Anthology films are known for being inconsistent, and after the wild mood swings of recent horror anthologies like the V/H/S and ABCs Of Death movies, it’s a relief to report that despite consisting of 10 segments directed by 11 people, Tales Of Halloween is remarkably cohesive. Part of this can be attributed to the film’s production style, where directors shot segments back-to-back on the same suburban street using many of the same extras and crew. Another part can be attributed to Adrienne Barbeau, who revisits her role as a radio DJ from 1980’s The Fog and whose commentary between segments forms the skeleton of the film.
But mostly it’s the palpable sense of fun that makes Tales Of Halloween such a treat. (There’s really only one segment that doesn’t fit with the others tonally, but we’ll get to that in a bit.) Horror nerds will find plenty of in-jokes (characters snack on Carpenter Bars, and Night Of The Living Dead plays on every TV) and cameos (besides Barbeau, John Landis, Joe Dante, Stuart Gordon, Barbara Crampton, and more appear in small roles) to gorge themselves upon. And an emphasis on old-school practical effects and behind-the-scenes craftsmanship—Lalo Schifrin came out of retirement to compose the main theme, and Star Wars poster artist Drew Struzan designed the poster—proves the filmmakers’ fandom bona fides.
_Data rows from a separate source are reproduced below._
{"formula": "MnFe2Pd3Ni6", "sg": "Pmm2", "case": "+1.6% biaxial strain parallel to (001)", "xc": "optB88-vdW", "density of states within about 0.4 eV of the Fermi level [states/eV per atom]": 0.869, "spin polarisation near the Fermi level [%]": -44.98, "largest spin moment on one atom [μB]": 3.498}
{"formula": "Cd3Zn5S5Se3", "sg": "Cm", "xc": "SevenNet-0 (machine-learned potential)", "lowest optical phonon at the zone centre (negative if imaginary) [cm⁻¹]": 35.83}
{"formula": "Na2La2Si3O10", "sg": "I4/mmm", "case": "-2.4% biaxial strain parallel to (001)", "xc": "DFT (PBE)", "hole mass (harmonic mean over directions) [m_e]": 1.179}
{"formula": "CuCl2", "sg": "Fm-3m", "xc": "PBE+D3", "remark": "doubtful: it includes the strain energy of another functional's geometry", "formation energy [eV/atom]": -0.07, "experiment": "CuCl2 (C2/m): formation enthalpy = -223.6 kJ/mol"}
{"formula": "half-Heusler LuNiBi", "xc": "rev-vdW-DF2", "volume [Å³/atom]": 21.8}
{"formula": "SnHg3Se2Te2", "sg": "C2/m", "xc": "MACE-MPA-0 (machine-learned potential)", "volume [Å³/atom]": 29.2}
{"formula": "NiCrO4", "sg": "Pnma", "xc": "DFT (PBEsol)", "volume [Å³/atom]": 11.2, "experiment": "NiCrO4 (Cmcm): volume = 11.51 Å³/atom (diffraction)"}
{"formula": "Na2TaNbO6", "sg": "Fm-3m", "case": "P = 12 GPa", "xc": "PET-OMat-S (machine-learned potential)", "volume [Å³/atom]": 12.0}
{"formula": "CdZn3S2Se2", "sg": "P3m1", "case": "[1-100] axis strained by +2.4%, remaining dimensions unchanged", "xc": "SevenNet-0+D3(BJ) (machine-learned potential)", "energy relative to the unstrained cell [meV/atom]": 3.583, "uniaxial stress, positive in tension [GPa]": 2.092}
{"formula": "Zn3GeO4", "sg": "R3m", "case": "+1% biaxial strain parallel to (0001)", "xc": "vdW-DF2", "energy relative to the unstrained cell [meV/atom]": 1.843, "mean in-plane stress, positive in tension [GPa]": 2.078}
{"formula": "delta2-MoN", "case": "[1-100] axis strained by +2%, remaining dimensions unchanged", "xc": "DFT-LDA", "calculated band gap [eV]": 0.00, "experiment": "unstrained MoN (P63mc): band gap = 0 eV (a metal, no gap)"}
{"formula": "Ga5Al3Se8", "sg": "P3m1", "xc": "r2SCAN+rVV10", "calculated smallest direct gap [eV]": 1.758}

{"compound": "TlRb2Po6", "space_group": "I4/mmm, tetragonal", "method": "r2SCAN+rVV10", "enthalpy of formation [eV/atom]": -0.44}
{"compound": "ScCuBaSeS2", "space_group": "Cmcm, orthorhombic", "method": "r²SCAN", "enthalpy of formation [eV/atom]": -1.81}
{"compound": "Cs2SrCdBr6", "space_group": "R-3m", "method": "r2SCAN+rVV10", "enthalpy of formation [eV/atom]": -1.86}
{"compound": "WSeBr4", "space_group": "P-1, triclinic", "method": "r2SCAN+rVV10", "enthalpy of formation [eV/atom]": -0.52}
{"compound": "Hg4YCs", "space_group": "P6/mmm, hexagonal", "method": "r²SCAN", "enthalpy of formation [eV/atom]": -0.37}
{"compound": "WK3OHS4", "space_group": "Pmn21, orthorhombic", "method": "r2SCAN+rVV10", "enthalpy of formation [eV/atom]": -1.31}
{"compound": "PdY", "space_group": "Pm-3m, cubic", "experiment": "PdY (phase not stated): formation enthalpy = -190 kJ/mol, or -0.984 eV/atom (298 K, high temperature calorimetry)", "method": "PBE", "enthalpy of formation [eV/atom]": -0.88}
{"compound": "InScCu2O4", "space_group": "R-3m, rhombohedral", "method": "r²SCAN", "enthalpy of formation [eV/atom]": -1.96}
{"compound": "NaCs2PS4", "space_group": "C2, monoclinic", "method": "r2SCAN+rVV10", "enthalpy of formation [eV/atom]": -1.14}
{"compound": "Mn2Ba2SbAsF2", "space_group": "P4mm, tetragonal", "method": "r²SCAN", "enthalpy of formation [eV/atom]": -2.15}
{"compound": "Al2ThC2", "space_group": "P-3m1, trigonal", "method": "vdW-DF3-opt2", "enthalpy of formation [eV/atom]": -0.35}
{"compound": "MgZnO2", "space_group": "I41/amd", "method": "HSE06", "enthalpy of formation [eV/atom]": -2.11}
{"compound": "Na2SnTeO6", "space_group": "P21/c", "method": "r²SCAN", "enthalpy of formation [eV/atom]": -1.64}
{"compound": "RhMg2", "space_group": "I4/mmm, tetragonal", "method": "r2SCAN+rVV10", "enthalpy of formation [eV/atom]": -0.40}
{"compound": "ThCuNTe", "space_group": "P4/nmm, tetragonal", "method": "r²SCAN", "enthalpy of formation [eV/atom]": -1.31}
{"compound": "Na2TlSb", "space_group": "Fm-3m", "method": "r2SCAN+rVV10", "enthalpy of formation [eV/atom]": -0.41}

Calculated properties

| crystal | space group | system | functional | atomic volume [Å^3/atom] | lab value |
|---|---|---|---|---|---|
| hcp magnesium metal | P6_3/mmc | +4.5% equibiaxial strain in (10-10) | EAM (force field) | 24.1 | unstrained Mg (P63/mmc): volume = 23.24 Å³/atom (diffraction) |
| AsB2Sb | P-4m2 | +2% equibiaxial strain in (100) | DFT (PBEsol) | 16.2 | - |
| β-LiAl | Fd-3m | -1% uniaxial strain along [110] | PBE+D3(BJ) | 15.1 | - |
| hcp zirconium | - | at 4.5 GPa | PET-OMAD-S (machine-learned potential) | 21.4 | Zr (P63/mmc) at ambient pressure: volume = 23.28 Å³/atom (diffraction) |
| B2 MgAg | Pm-3m | - | MS2 | 17.8 | volume = 18.00 Å³/atom (diffraction) |
| C2TaZr | P4/mmm | superlattice with a 1 + 1 repeat | r2SCAN meta-GGA | 12.0 | - |
| half-Heusler MgNiBi | F-43m | - | r2SCAN meta-GGA | 19.9 | - |
| AlGa2N3 | I-4m2 | -0.5% equibiaxial strain in (001) | PET-MAD-S 1.6 (machine-learned potential) | 11.0 | - |
| rock-salt CaO | Fm-3m | at 5 GPa | PBE+D3(BJ) | 13.1 | CaO (Fm-3m) at ambient pressure: volume = 13.97 Å³/atom (293 K, diffraction) |
| perovskite CMgNi3 | - | -3.6% equibiaxial strain in (001) | PW91 | 10.6 | - |
| CHfTa | R3m | - | DFT (PBEsol) | 14.7 | - |
| KAu2 | P6/mmm | - | PBE+D3 | 26.9 | KAu2 (P63/mmc): volume = 22.34 Å³/atom (diffraction) |
| OsO2 | P42/mnm | - | DFT-LDA | 10.3 | volume = 10.75 Å³/atom (diffraction) |
| α-cristobalite SiO2 | P41212 | - | DFT (PBE) | 15.2 | volume = 14.11 Å³/atom (10 K, diffraction) |
| ordered Sc0.25Al0.5Ga0.25N | R-3m | - | PET-OMAD-S+D3(BJ) (machine-learned potential) | 9.1 | - |
| cubic boron monoarsenide | - | +2.4% equibiaxial strain in (111) | PBE+D2 | 14.2 | unstrained BAs (F-43m): volume = 13.63 Å³/atom (diffraction) |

Calculated properties

According to vdW-DF-cx, MnSe2 (Pa-3) has a magnetization M of 0.34 μ_B/atom. As measured, MnSe2 (P-3m1) has a saturation moment per atom of 1.3 μB (monolayer, film, approximate, MBE-grown on GaSe-seeded GaAs).

According to PBE, Co9 In13 Sr4 (P-6m2) has a magnetization M of 0.08 μ_B/atom.

According to r²SCAN, La1 O6 Ru1 Sc2 (R3) ([0001], [1-100] shear strain component = +2.25%) has a magnetization M of 0.10 μ_B/atom.

At the r²SCAN level, Co1 Fe3 Ni2 (C2/m) shows a magnetization M of 1.92 μ_B/atom.

At the LDA level, stannite-type CFTSe (biaxially strained by +1.5% in the (001) plane, cell otherwise fixed) shows a magnetization M of 0.00 μ_B/atom.

According to PBEsol, Co8 Ta3 Ti1 (P-4m2) (-1% (001) biaxial strain) has a magnetization M of 0.18 μ_B/atom.

At the HSE06 level, Rb4 S4 V1 (P-43m) shows a magnetization M of 0.11 μ_B/atom.

At the AM05 level, Fe1 La2 O6 Ti1 (P4/mmm) shows a magnetization M of 0.33 μ_B/atom.

At the WC level, Ba1 Fe1 O3 (Pm-3m) (ferromagnetic) shows a magnetization M of 0.71 μ_B/atom. Experimentally, Ba1 Fe1 O3 (cubic perovskite, Pm-3m) has a saturation moment per atom of 0.7 μB (powder, in a saturating field, magnetisation).

At the HSE06 level, antiperovskite Mn3PdN (Pm-3m) (spins ferromagnetic) shows a magnetization M of 2.40 μ_B/atom.

At the r²SCAN level, Cu1 Mg1 O4 V1 (Cmcm) shows a magnetization M of 0.00 μ_B/atom.

At the PW91 level, Fe1 Ni3 (Pmmn) ([100], [001] shear strain component = +4.5%) shows a magnetization M of 1.13 μ_B/atom. As measured, unstrained Fe1 Ni3 (Cu3Au type, Pm-3m) has a saturation moment per atom of 1.2 μB (0 K, ordered state).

Director Dave Parker’s background with Full Moon Entertainment comes in handy in the first segment, “Sweet Tooth,” a bloody riff on urban legends featuring some tongue-in-cheek humor and cool creature design. The second segment, “The Night Billy Raised Hell,” is slightly less successful, although it’s saved by a hammy performance by Barry Bostwick and a hilarious hell-raising montage. Other highlights include Axelle Carolyn’s straightforward ghost story “Grim Grinning Ghost”; Paul Solet’s Sergio Leone-meets-George Miller BMX revenge tale “The Weak And The Wicked”; Mike Mendez’s absurd Evil Dead homage “Friday The 31st,” which utilizes both animatronic aliens and goofy splatter effects; and Neil Marshall’s closing segment, “Bad Seed,” which combines cop-movie clichés and killer pumpkins while neatly tying up the movie’s recurring themes.
Of course, there are a few forgettable segments, and unfortunately Lucky McKee’s “Ding Dong” falls flat by introducing serious themes of domestic violence into what is otherwise a relatively gleeful affair. (Adam Gierasch’s “Trick” slightly miscalculates the fun-to-brutality ratio as well.) But overall, Tales Of Halloween effectively strikes a balance between the sinister and the cheerful, and with so many segments, if there’s something you don’t like, it doesn’t last that long anyway. Like another celebrated recent horror anthology, Trick ’R Treat, Tales Of Halloween embraces Halloween imagery without irony, and this, as well as its obvious affection for the genre, might make it a new annual tradition in horror-loving households.